The proposed 2016 budget assumes a 3.9% increase in income taxes, a modest 2.5% increase from 2015 total revenue and expenditure projections, and a modest net operating surplus. Year-end fund balance estimates are currently projected at approximately $134.4 million or 17.1% of 2014 general fund spending.
Given the city's history of conservative budgeting and expected deposits to the economic stabilization/rainy day fund (RDF) which is a component of the unrestricted general fund balance, Fitch expects the city will maintain structural balance. Pursuant to an updated 2013 resolution, the city plans to continue to replenish the RDF to $75 million by 2018 year-end. As of Dec. 31, 2014 there was $64.1 million in the RDF and the city has budgeted an additional $2.2 million in both 2015 and 2016, which would bring the balance to approximately $69 million by 2016 year-end.
MANAGEABLE LONG-TERM OBLIGATIONS
The city's overall debt burden is moderate at $2,953 per capita but weaker relative to market value at 6%. However, none of the city's debt is actually paid from property taxes, but rather from SIT or enterprise funds. Payout of GO debt is average, with 71% repaid within 10 years taking into account the current issue.
The city limits borrowing in accordance with its internal debt affordability policies and has no exposure to derivative risk. Columbus' large $2 billion capital improvement plan primarily addresses environmental mandates for the city's sewerage system and is expected to remain self-supporting from utility fees and charges.
Voters authorized $842 million of additional borrowing at the November 2013 election, bringing the amount of authorized, unissued debt to approximately $458.3 million, post-sale. Officials anticipate issuing the debt over the next four years, with all debt service to be supported by enterprise or income tax revenues. In the near term, management expects to seek voter authorization of a new bond referendum in November of 2016. The par amount has yet to be determined. In addition, the city has $269.3 million of debt issuance available under a 2008 authorization specifically for sanitary sewer projects. The city has a favorable record of voter support for debt, with 100% of referenda approved since 1985. Debt service equaled an affordable 11.7% of governmental fund spending in fiscal 2014. Fitch expects the tax-supported debt burden will remain manageable due to the city's historically prudent use of available debt capacity.

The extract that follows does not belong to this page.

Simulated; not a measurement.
{"formula": "AgZnAl2", "space_group": "P2/m", "property": "plasma frequency and Fermi velocity", "method": {"name": "r²SCAN", "program": "The DFT code and BoltzTraP2 26.3.1", "known_error": "In our tests on 28 metals, its plasma frequencies missed the measured ones by 13% in the median and were mostly too high, most of all in the magnets Fe and FeSn, at 1.7 and 2.6 times the measured."}, "notes": ["BoltzTraP2 interpolated the bands from 2304 irreducible k-points. The sums over the Fermi surface are at 300 K, without spin–orbit coupling. The plasma frequency is Drude's, unscreened. All electrons are taken to have one mean free path λ, which isn't calculated. Correlations that make electrons heavier are left out."], "caution": "The crystal's structure or ground state is in some doubt; see the notes after the results.", "structure": {"cell": {"a": 4.659, "b": 2.949, "c": 4.984, "beta": 111.37}, "sites": [["Ag", "1a", 0, 0, 0], ["Zn", "1f", 0, 0.5, 0.5], ["Al", "1e", 0.5, 0.5, 0], ["Al", "1g", 0.5, 0, 0.5]], "relaxed_in": "r²SCAN", "starting_structure": "a calculated one from the Alexandria database"}, "values": {"plasma_frequency_eV": 8.67, "rms_fermi_velocity_1e5_m_per_s": 12.5, "resistivity_times_mean_free_path_1e-16_ohm_m2": 8.49, "lowest_plasma_frequency_eV": 7.26, "highest_plasma_frequency_eV": 9.31, "resistivity_times_mean_free_path_along_best_axis_1e-16_ohm_m2": 7.52, "resistivity_times_mean_free_path_along_worst_axis_1e-16_ohm_m2": 11.2}, "ground_state": {"method": "r²SCAN", "program": "dft", "energy_above_hull_meV_per_atom": 44, "magnetic_order": "none"}, "notes_on_the_results": {"notes": ["The plasma frequency is 9.31 eV along b, 9.29 at 3° from c and 7.26 at 3° from the normal to the bc plane, with a root mean square of 8.67. On their own k-mesh, these sums have 0.30 states per eV and atom at the Fermi level.", "The resistivity times λ is 7.52 × 10⁻¹⁶ Ω m² at 2° from c, 7.62 along b and 11.2 at 2° from the normal to the bc plane, with a harmonic mean of 8.49.", "The remaining notes are on the crystal's structure and ground state.", "Another structure of this formula, one from Alexandria in space group R-3m, lies 14 meV per atom below the crystal."]}, "run_times": {"this_property": ["r²SCAN single point with band energies, 3 runs (4 atoms, 672 k-points): from 8 s (bands at 329 k-points) to 8 s (bands at 320 k-points) on 4 vCPUs (AMD EPYC), summing to 24 s.", "r²SCAN single point with band energies, 3 runs (4 atoms, 672 k-points): from 5 s (bands at 852 k-points) to 13 s (bands at 1,152 k-points) on 16 vCPUs, summing to 24 s.", "BoltzTraP2, band interpolation and Boltzmann transport, 3 runs (4 atoms, 4 bands): from 9 s (329 irreducible k-points) to 31 s (2,304 irreducible k-points) on 4 vCPUs (Intel Xeon), summing to 50 s.", "Together these used 11 vCPU-minutes."]}}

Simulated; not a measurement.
{"formula": "C2H10N2O12S4Zn3", "space_group": "C2/c", "property": "spin–orbit splittings at the band edges", "method": {"name": "r²SCAN with spin–orbit coupling", "program": "dft", "known_error": "In our tests on 11 semiconductors with no atom heavier than tellurium, r²SCAN's split-off energies were typically 5% under the measured ones (in Carrier and Wei, arXiv:cond-mat/0403409), while its gaps are usually too narrow, and its spin splittings have had only one test against measurement (Sakano et al., arXiv:1205.3005)."}, "notes": ["The bands, and so the gap, were made self-consistent with spin–orbit coupling, with no atom moved.", "The crystal has an inversion, which with time reversal keeps every level twofold, so no band's spins are split.", "Coordinates of k are in the reciprocal axes of the conventional cell.", "The remaining notes are on the crystal's structure and ground state.", "The gap in r²SCAN+rVV10 is typically 20 to 30% too narrow, by our tests."], "structure": {"cell": {"a": 13.477, "b": 8.309, "c": 12.817, "beta": 105.93}, "sites": [["N", "8f", 0.1903, 0.0529, 0.0237], ["H", "8f", 0.1309, 0.0976, 0.0514], ["H", "8f", 0.1626, 0.0418, 0.4722], ["H", "8f", 0.1711, 0.21, 0.8922], ["H", "8f", 0.2039, 0.3772, 0.0598], ["H", "8f", 0.247, 0.0067, 0.0885], ["Zn", "4e", 0, 0.9935, 0.25], ["Zn", "8f", 0.0396, 0.377, 0.405], ["C", "8f", 0.2323, 0.1773, 0.9642], ["S", "8f", 0.0683, 0.289, 0.6321], ["S", "8f", 0.165, 0.2454, 0.2618], ["O", "8f", 0.0238, 0.117, 0.6253], ["O", "8f", 0.0285, 0.391, 0.9201], ["O", "8f", 0.0837, 0.2464, 0.15], ["O", "8f", 0.1258, 0.2906, 0.5436], ["O", "8f", 0.1283, 0.1068, 0.3222], ["O", "8f", 0.142, 0.3972, 0.3192]], "relaxed_in": "r²SCAN+rVV10", "starting_structure": "a measured one from the Crystallography Open Database"}, "values": {"r²SCAN_gap_without_the_coupling_eV": 5.19, "r²SCAN_gap_with_the_coupling_eV": 5.19, "valence_top_at": "near k = (0.33, 0, −0.5)", "conduction_bottom_at": "near k = (0.5, 0, −0.5)", "valence_spin_splitting_meV": 0, "valence_spin_splitting_coefficient_α_eV_Å": 0, "conduction_spin_splitting_meV": 0, "conduction_spin_splitting_coefficient_α_eV_Å": 0}, "ground_state": {"method": "r²SCAN+rVV10", "program": "dft", "energy_above_hull_meV_per_atom": 151, "magnetic_order": "none"}, "notes_on_the_results": {"notes": ["Without the coupling, neither edge is a threefold level that lies clear of the other bands, so no split-off energy is given."]}, "run_times": {"this_property": ["r²SCAN single point, 2 runs (66 atoms): 10 s (18 k-points) and 14 s (64 k-points) on 16 vCPUs (AMD EPYC).", "r²SCAN single point with band energies, 3 runs (66 atoms, 18 k-points): from 16 s (bands at 20 k-points) to 25 s (bands at 35 k-points) on 16 vCPUs (AMD EPYC), summing to 64 s.", "r²SCAN+SOC single point with band energies (66 atoms, 18 k-points, with a search for the band edges over many further k-points): 44 s on 16 vCPUs (AMD EPYC).", "Together these used 35 vCPU-minutes."]}}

Columbus provides pension benefits and other post-employment benefits (OPEB) through two state sponsored defined benefit pension plans, the Ohio Public Employees Retirement System (OPERS) and the Ohio Police and Fire Pension Fund (OP&F). The larger of the plans, OPERS, reported a funded ratio of 83.8% as of Dec. 31, 2014. Using Fitch's more conservative 7% rate of return, the estimated funded ratio is 75.5%. The city continues to fund 100% of its required annual pension contribution (APC).

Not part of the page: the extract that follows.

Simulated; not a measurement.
{"formula": "LaAg3", "space_group": "Pmmn", "property": "electric field gradients and quadrupole couplings", "method": {"name": "r²SCAN", "program": "dft", "known_error": "In our tests on 74 crystals, 83 quadrupole couplings of various elements lay typically 10% from the measured ones, and within 25% four times in five, though small ones can be far off."}, "notes": ["The gradients are for atoms at rest. Vzz is the tensor's principal value of largest size. A coupling is the size of eQVzz/h, for the isotope's tabulated quadrupole moment Q (Stone, IAEA, INDC(NDS)-0833, 2021). A site's number counts its element's sites in the structure's order."], "caution": "Some of these results are doubtful; see the notes after them.", "values": {"sites": {"La": {"Vzz_1e21_V_per_m2": -2.67, "asymmetry": 0.2, "Vzz_axis": "along a", "isotope": "139La", "quadrupole_coupling_size_MHz": 13.3, "highest_NQR_line_MHz": 2.83}, "Ag1": {"Vzz_1e21_V_per_m2": -4.94, "asymmetry": 0.7}, "Ag2": {"Vzz_1e21_V_per_m2": 7.23, "asymmetry": 0.58}}}, "structure": {"origin_choice": 2, "cell": {"a": 4.902, "b": 6.541, "c": 5.698}, "sites": [["La", "2a", 0.25, 0.25, 0.1443], ["Ag", "2b", 0.25, 0.75, 0.2488], ["Ag", "4e", 0.25, 0.0223, 0.6464]], "relaxed_in": "r²SCAN", "starting_structure": "a calculated one from the Alexandria database"}, "ground_state": {"method": "r²SCAN", "program": "dft", "energy_above_hull_meV_per_atom": 58, "magnetic_order": "none"}, "notes_on_the_results": {"notes": ["At Ag1 and Ag2, a coarser mesh of k-points may change the gradient by up to a quarter, or by 0.04 × 10²¹ V/m² where it is small.", "The remaining notes are on the crystal's structure and ground state.", "Another structure of this formula, one from OQMD in space group Cmcm, lies 52 meV per atom below the crystal."]}, "run_times": {"this_property": ["r²SCAN single point with electric field gradients, 2 runs (8 atoms): 22 s (1,008 k-points) and 26 s (2,160 k-points) on 16 vCPUs (Intel Xeon)."]}}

Historically, the city paid the employee's portion of the pension contribution in addition to the city's APC payment (pension pick-up). The city has been negotiating phase-out of this practice in recent labor contracts. All negotiated contracts now include provisions to gradually reduce the pension pick-up, resulting in material pension cost savings which should keep future increases more manageable. Carrying costs for debt service, pension ARC, and OPEB amounted to a moderate 18.8% of governmental fund spending in 2014, excluding the portion of the employees' costs that the city covered. Including those costs, the figure rises to a still moderate 20.3%.